A quick survey of university students on campus rendered surprising results: very few had even heard of the announcement. This might explain the lack of outcry in urban centres, which should probably sound something like the following.

Canadian culture is often defined by what it is not. When we are abroad, we often try to distinguish ourselves from the global stereotypes of our neighbours to the south: rude, obnoxious, impatient, ignorant gun-toting hillbillies constantly concerned with “protecting” their freedom. As such, it’s no wonder we’d react badly to sports and activities that inherently increase the number of firearms among the civilian population. After all, we’ve seen how well that works out for everyone Down South. Especially in Alberta’s rapidly growing cities, population density increases tandem to firearm increases have been proven daily to be one big, bad idea.

The list of ill-chosen comments provided by the minister for political slaughter goes on.

“Hunting is more fun [than video games] and a lot healthier,” Morton was quoted in the announcement.

Illustrated eerily by games like Microsoft’s latest addition to the Halo series hitting front page headlines like the butt of a shotgun not long after Hunting Day, the closest correlation between hunting and video games is through the first-person shooter–a controversial genre rife with blood and guts and gore that, at one point more often than not, belonged to human victims. To draw a connection between homicide (however illusory) and hunting seems counter-productive for the minister’s aim to get young Albertans to respect wildlife.

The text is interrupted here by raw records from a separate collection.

## K2ZnP2O6 (P-421m)
r2SCAN results
ρ: 3.06 g/cm^3
energy above the lowest-energy combination of other phases: 69 meV per atom
energy of cohesion: 4.67 eV/atom

## MgIn2Se4 (I-4)
r²SCAN+rVV10 results
net magnetic moment μ: 0.0 μB per atom

## sodium aluminum tetrafluoride (No. 5)
r2SCAN results
enthalpy of formation: -3.6 eV/atom

## (001)-oriented Ca2AgGa surface (No. 38)
RPBE results
non-dissociative N2 adsorption energy with the RPBE functional: -0.15 eV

Within PBE0-D3(BJ), the gas-phase reaction CuCp(PH3) → CuCp + PH3 (remark: this method missed its lab check) is found to have a ΔH_diss(298 K) of the bond of 179.7 kJ mol⁻¹ and a molar reaction entropy Δ_rS_m at 298 K and 1 bar of 150 J/(mol K). Within PBE0-D3(BJ), the gas-phase reaction Zn(acac)2(SMe2) → Zn(acac)2 + Me2S (acac: acetylacetonato) (remark: not checked against measurements) is found to have a ΔH_diss(298 K) of the bond of 24.2 kJ mol⁻¹ and a molar reaction entropy Δ_rS_m at 298 K and 1 bar of 142 J/(mol K). Within PBE0-D3(BJ), the gas-phase reaction B(CF3)Cl2 → B(CF3)Cl + Cl (remark: not checked against measurements) is found to have a ΔH_diss(298 K) of the bond of 503.8 kJ mol⁻¹ and a molar reaction entropy Δ_rS_m at 298 K and 1 bar of 142 J/(mol K). the gas-phase reaction AuMe3(NCMe) → AuMe3 + MeCN (NCMe: acetonitrile) was studied in ωB97M-V//PBE0-D3(BJ) (remark: this method missed its lab check), where its ΔH_diss(298 K) of the bond equals 82.4 kJ mol⁻¹, its reaction Gibbs free energy at 298 K and 1 bar equals 42 kJ mol⁻¹, its reaction Gibbs free energy at 500 K and 1 bar equals 13 kJ mol⁻¹ and its reaction Gibbs free energy at 700 K and 1 bar equals -16 kJ mol⁻¹. Within ωB97M-V//PBE0-D3(BJ), the gas-phase reaction Mg(OiPr)2 → Mg(OiPr) + OiPr (remark: not checked against measurements) is found to have a ΔH_diss(298 K) of the bond of 400.3 kJ mol⁻¹, a reaction Gibbs free energy at 298 K and 1 bar of 351 kJ mol⁻¹, a reaction Gibbs free energy at 500 K and 1 bar of 314 kJ mol⁻¹ and a reaction Gibbs free energy at 700 K and 1 bar of 278 kJ mol⁻¹. Within CCSD(T)//PBE0-D3(BJ), the gas-phase reaction Zr(nPr)(OMe)3 → Zr(OMe)3 + nPr (remark: not checked against measurements) is found to have a ΔH_diss(298 K) of the bond of 279.3 kJ mol⁻¹. Within r²SCAN-D4//PBE0-D3(BJ), the gas-phase reaction AlMe2(dmp) → AlMe2 + dmp (dmp: 3-dimethylaminopropyl) (remark: not checked against measurements) is found to have a ΔH_diss(298 K) of the bond of 401.2 kJ mol⁻¹. the gas-phase reaction WOF4 → WF4 + O was studied in CCSD(T)//PBE0-D3(BJ) (remark: not checked against measurements), where its ΔH_diss(298 K) of the bond equals 689.8 kJ mol⁻¹. Within PBE0-D3(BJ), the gas-phase reaction La(OMe)3 → La(OMe)2 + OMe (remark: not checked against measurements) is found to have a ΔH_diss(298 K) of the bond of 424.0 kJ mol⁻¹ and a molar reaction entropy Δ_rS_m at 298 K and 1 bar of 143 J/(mol K). Within r²SCAN-D4//PBE0-D3(BJ), the gas-phase reaction Ba(OAc)2 → Ba(OAc) + OAc (remark: not checked against measurements) is found to have a ΔH_diss(298 K) of the bond of 484.9 kJ mol⁻¹. Within r²SCAN-D4//PBE0-D3(BJ), the gas-phase reaction As(nPr)3 → As(nPr)2 + nPr is found to have a ΔH_diss(298 K) of the bond of 239.1 kJ mol⁻¹. Within r²SCAN-D4//PBE0-D3(BJ), the gas-phase reaction Y(NEt2)3 → Y(NEt2)2 + NEt2 (remark: not checked against measurements) is found to have a ΔH_diss(298 K) of the bond of 337.3 kJ mol⁻¹. Within PBE0-D3(BJ), the gas-phase reaction ScMe3 → ScMe2 + Me (remark: not checked against measurements) is found to have a ΔH_diss(298 K) of the bond of 272.9 kJ mol⁻¹ and a molar reaction entropy Δ_rS_m at 298 K and 1 bar of 123 J/(mol K). the gas-phase reaction Al(NCO)3 → Al(NCO)2 + NCO was studied in PBE0-D3(BJ) (remark: not checked against measurements), where its ΔH_diss(298 K) of the bond equals 500.8 kJ mol⁻¹ and its molar reaction entropy Δ_rS_m at 298 K and 1 bar equals 170 J/(mol K). the gas-phase reaction SrBr2 → SrBr + Br was studied in ωB97M(2)//PBE0-D3(BJ) (remark: not checked against measurements), where its ΔH_diss(298 K) of the bond equals 409.0 kJ mol⁻¹. Within r²SCAN-D4//PBE0-D3(BJ), the gas-phase reaction AuF → Au + F (remark: not checked against measurements) is found to have a ΔH_diss(298 K) of the bond of 307.7 kJ mol⁻¹.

Al3 As1 P1 Sb1 [Imm2] by PET-MAD-S 1.6 (machine-learned potential) -> lowest optical phonon at the zone centre (negative if imaginary) 76.70 cm⁻¹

Simulation summary

Within r2SCAN+rVV10, As4Ge3MgNi (P3m1) (ISPIN = 1) is found to have a volume of 20.8 Å³ per atom. Mg5Ni2O8 (P-3m1) was studied in r2SCAN meta-GGA, where its largest atomic moment equals 1.72 μB, its magnetisation equals 0.00 T and its lead of parallel spins over the best other order equals -100 meV per magnetic atom. Within r2SCAN meta-GGA, GeIn2O6Sr (Cmmm) is found to have a magnetic moment of 0.00 μB per atom. bismuth palladium hafnium selenide (Bi2PdHfSe6) (P3) was studied in r2SCAN+rVV10, where its density equals 7.30 g/cm³, its energy above competing phases equals 60 meV/atom, its cohesive energy equals 3.94 eV/atom and its states at Fermi level equals 0.19 per eV per atom. Within r2SCAN+rVV10, sodium lanthanum bismuth selenide (Na3LaBi2Se6) (C2/m) is found to have a bulk modulus of 40 GPa. Within r2SCAN meta-GGA, FeNi4 intermetallic (I4/m) is found to have a volume of 10.8 Å³ per atom. Within r2SCAN+rVV10, platinum rhodium selenide (PtRh2Se5) (P-1) (ISPIN = 1) is found to have a calculated band gap of 0.00 eV. Within r2SCAN meta-GGA, Ni9N (Cmmm) (remark: the magnetic order is undecided) is found to have a largest atomic moment of 0.83 μB, a magnetisation of 0.61 T, a size of the spin polarisation at Fermi level of 70 % and a lead of parallel spins over the best other order of 0.0 meV per magnetic atom. Within r2SCAN+rVV10, copper indium aluminum telluride (CuInAlTe4) (P21) is found to have a volume of 30.9 Å³ per atom. platinum carbide (PtC) (F-43m) was studied in r2SCAN+rVV10, where its formation energy equals 0.91 eV per atom. Within a photovoltaic cell's simulation (drift-diffusion, with HSE06's gap and AMSET on r2SCAN's bands), ordered SnSe0.125S0.875 (R3) (light: lamp, lifetime: 1, gap: HSE06, bands: semilocal) is found to have a cell efficiency under the lamp of 18.7 %, an open-circuit voltage under the lamp of 0.55 V, a short-circuit current per watt under the lamp of 470 mA/W and a fill factor under the lamp of 72 %. iron arsenide (Fe7As17) (C2/m) was studied in r2SCAN meta-GGA (remark: the magnetic order is undecided), where its magnetic moment equals 0.12 μB per atom. As4F9In3 (R-3m) was studied in HSE06 hybrid DFT, where its calculated band gap equals 0.74 eV. tantalum silicide (Ta4Si) (P-1) was studied in r2SCAN meta-GGA, where its density equals 14.54 g/cm³, its energy above competing phases equals 62 meV/atom, its cohesive energy equals 7.62 eV/atom and its states at Fermi level equals 0.61 per eV per atom. Within r2SCAN+rVV10, vanadium gold antimonide (VAu4Sb3) (Cmmm) is found to have a volume of 21.2 Å³ per atom. magnesium molybdenum oxide (MgMo3O6) (C2) was studied in r2SCAN+U, where its magnetic moment equals 0.20 μB per atom. A (023) slab of cobalt boride (Co3B) (Cmcm) was studied in r2SCAN meta-GGA, where its work function equals 4.84 eV. Within r2SCAN+rVV10, a (11-20) slab of Cd2Na6O8 (R3m) is found to have a work function of 3.42 eV. Mn2Ru2Al intermetallic (I4/mmm) was studied in r2SCAN meta-GGA, where its shear modulus equals 93 GPa and its Young's modulus equals 233 GPa. Within r2SCAN+rVV10, lanthanum manganese boride (LaMnB) (P4/nmm) (remark: the magnetic order is undecided) is found to have a magnetic moment of 0.81 μB per atom. Within r2SCAN+U, iron fluoride (FeF3) (Pmma) is found to have a density of 3.69 g/cm³ and an energy above competing phases of 154 meV/atom. As measured, FeF3 (D0_12, R-3c) has a density of 3.52 g/cm³. Within r2SCAN+rVV10, barium zirconium niobium selenide (BaZrNbSe5) (C2/m) (remark: the magnetic order is undecided) is found to have a magnetic moment of 0.01 μB per atom. cobalt hafnium sulfide (CoHfS3) (P3m1) was studied in r2SCAN+rVV10 (remark: the magnetic order is undecided), where its magnetic moment equals 0.01 μB per atom. lanthanum oxide (La4O5) (R-3m) was studied in r2SCAN meta-GGA, where its formation energy equals -3.39 eV per atom.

Computed values

K3Ag2PbF9 (P-3m1) | DFT (r2SCAN) | total magnetic moment per atom: 0.00 Bohr magnetons per atom
C8H24AlGe2P (P-1) | r²SCAN+rVV10 | E_form: -0.17 eV atom⁻¹
Co2Ni2Ga (R-3m) | DFT (r2SCAN) | imaginary part of the dielectric constant due to interband transitions at 0.5 eV: 61 | imaginary part of the dielectric constant due to interband transitions at 0.75 eV: 58 | imaginary part of the dielectric constant due to interband transitions at 1 eV: 55 | imaginary part of the dielectric constant due to interband transitions at 1.25 eV: 46 | imaginary part of the dielectric constant due to interband transitions at 1.5 eV: 31 | imaginary part of the dielectric constant due to interband transitions at 2 eV: 19
Sr2BiFeO6 (P21/c) | DFT (r2SCAN) | average spin moment ms per Fe site including the moments it induces: 4.8 μ_B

C3H7N5O6 [P-1, No. 2] by r2SCAN+rVV10 => m*_h (13° off [101]) 5.2 m0, hole mass 24° off the a-axis 9.1 m0, hole effective mass m_h* at 9° from the b* axis 21 m0
CsPSeS2 [Immm] by r2SCAN+rVV10 => m_h* (∥ a) 0.99 m0, m_h* (∥ c) 2.4 m0, hole mass along the b-axis 5.1 m0
CrFeMgO4 [Imma, No. 74] by r2SCAN+U => m_h* (∥ c) 1.8 m0, hole mass along the b-axis 2.0 m0, m_h* (∥ a) 2.1 m0
Cl6HgMnTl2 [C2/m, No. 12] by r2SCAN+U+rVV10 => hole mass along the b-axis 0.44 m0, m_h* (∥ c) 0.54 m0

It’s not that there aren’t arguments for the promotion of more hunting in the province. It is a popular tourism draw to the Rockies and creates a substantial amount of local and government revenue.

The problem occurs when the government presents their release evidently as a hard sell, stretching to find excuses to promote hunting in the province. Without a doubt, they should expect some resistance to the invitation to shoot things, mostly from the usual suspects: animal rights groups, anti-gun lobbyists and some ecologists. The majority of these people are going to remain no doubt fairly un-swayable.

In trying to fruitlessly push the hard sell, the Conservatives are handing out reasons to resist their proposals. Despite any firearm frenzy Morton might harbour, I doubt his intention was to give activists more ammunition.